I hope this won't be counted as some form of self-promotion, even though I am sharing a post from my own blog.
As a tech worker who works in a Cloud shop, I wanted to elaborate the many reasons why I find working with Clouds terrible, from multiple points of view.
I tried to organize my thoughts in a (relatively long) post, in which both technical aspects and political aspects (which are very related) are covered.
I am sure many people will have different perspectives, and this could be potentially also a nice prompt for a discussion.
Very good read. I totally agree with your sentiment that more and more, "engineering" is becoming just gluing together and managing cloud services and features.
My job as a sys admin has become the same. It's not about actually understanding the technology at a deep level and troubleshooting problems, it's about learning specific applets and features to click on and running down daily and weekly checklists.

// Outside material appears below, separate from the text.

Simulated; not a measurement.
{"formula": "ScFeOs", "space_group": "Imma", "property": "plasma frequency and Fermi velocity", "method": {"name": "r²SCAN", "program": "The DFT code and BoltzTraP2 26.3.1", "known_error": "In our tests on 28 metals, its plasma frequencies missed the measured ones by 13% in the median and were mostly too high, most of all in the magnets Fe and FeSn, at 1.7 and 2.6 times the measured."}, "notes": ["BoltzTraP2 interpolated the bands from 343 irreducible k-points. The sums over the Fermi surface are at 300 K, without spin–orbit coupling. The plasma frequency is Drude's, unscreened. All electrons are taken to have one mean free path λ, which isn't calculated. Correlations that make electrons heavier are left out.", "These are the figures of the magnetic order that is given, and can change much with that order.", "The remaining notes are on the crystal's structure and ground state.", "r²SCAN can give a metal moments that are too large, or that the real one lacks, and can choose the wrong order."], "values": {"plasma_frequency_eV": 4.08, "rms_fermi_velocity_1e5_m_per_s": 4.69, "resistivity_times_mean_free_path_1e-16_ohm_m2": 14.6, "lowest_plasma_frequency_eV": 3.44, "highest_plasma_frequency_eV": 5.03, "resistivity_times_mean_free_path_along_best_axis_1e-16_ohm_m2": 10.4, "resistivity_times_mean_free_path_along_worst_axis_1e-16_ohm_m2": 18.8, "spin_polarisation_of_current_percent": -2}, "structure": {"cell": {"a": 5.046, "b": 5.122, "c": 7.284}, "sites": [["Sc", "4e", 0, 0.25, 0.6272], ["Fe", "4c", 0.25, 0.25, 0.25], ["Os", "4a", 0, 0, 0]], "relaxed_in": "r²SCAN", "starting_structure": "a calculated one from the Alexandria database"}, "ground_state": {"method": "r²SCAN", "program": "dft", "energy_above_hull_meV_per_atom": 0, "magnetic_order": "ferromagnetic"}, "notes_on_the_results": {"notes": ["The plasma frequency is 5.03 eV along b, 3.58 along c and 3.44 along a, with a root mean square of 4.08.", "The resistivity times λ is 10.4 × 10⁻¹⁶ Ω m² along b, 18.2 along c and 18.8 along a, with a harmonic mean of 14.6.", "The mean plasma frequency is 2.86 eV for the majority spin and 2.91 eV for the minority spin, which add in squares. In these sums the two spins have 0.19 and 0.26 states per eV and atom, with root-mean-square velocities of 5.09 and 4.39 × 10⁵ m/s. With one relaxation time, the current's spin polarisation is 2%, in favour of the minority spin."]}, "run_times": {"this_property": ["r²SCAN single point with band energies, 3 runs (6 atoms, 10×10×10 k-mesh, spin-polarised): from 9 s (bands at 125 k-points) to 27 s (bands at 320 k-points) on 16 vCPUs, summing to 45 s.", "BoltzTraP2, band interpolation and Boltzmann transport, 2 runs (6 atoms, 15 bands): 16 s (125 irreducible k-points) and 16 s (343 irreducible k-points) on 4 vCPUs (AMD EPYC).", "Together these used 14 vCPU-minutes."]}}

Is that what you get with Cloud? Because there are still a million ways to shoot yourself in the foot. The main difference is that the single genius doesn't need to implement things him/herself, but decisions still need to be taken and fragile setups can still be built.
Imagine an ec2 instance in a satellite account performing some business critical function with an instance role, whose custom IAM policy allows to do it in another account. Clouds are not giving you good engineering, they are giving you premade building blocks, you can absolutely still make a mess with those. Even more, the complexity and the immense portfolio of features can allow very creative ways to build very low-quality systems.
I think you can have good, boring, simple systems built by engineers. With or without Cloud services.
Yeah in general you can't mess the building blocks from the PoV of availability or internal design. That is true, since you are outsourcing it. You can still mess them up from other points of view (think about how many companies got breached due to misconfigured S3 buckets).
That's literally the entire chain you clicked down.
The fact that cloud provider calls aren't based in any kind of core principles and force you to spend all your resources understanding their nonsensical structure instead of what your code actually does.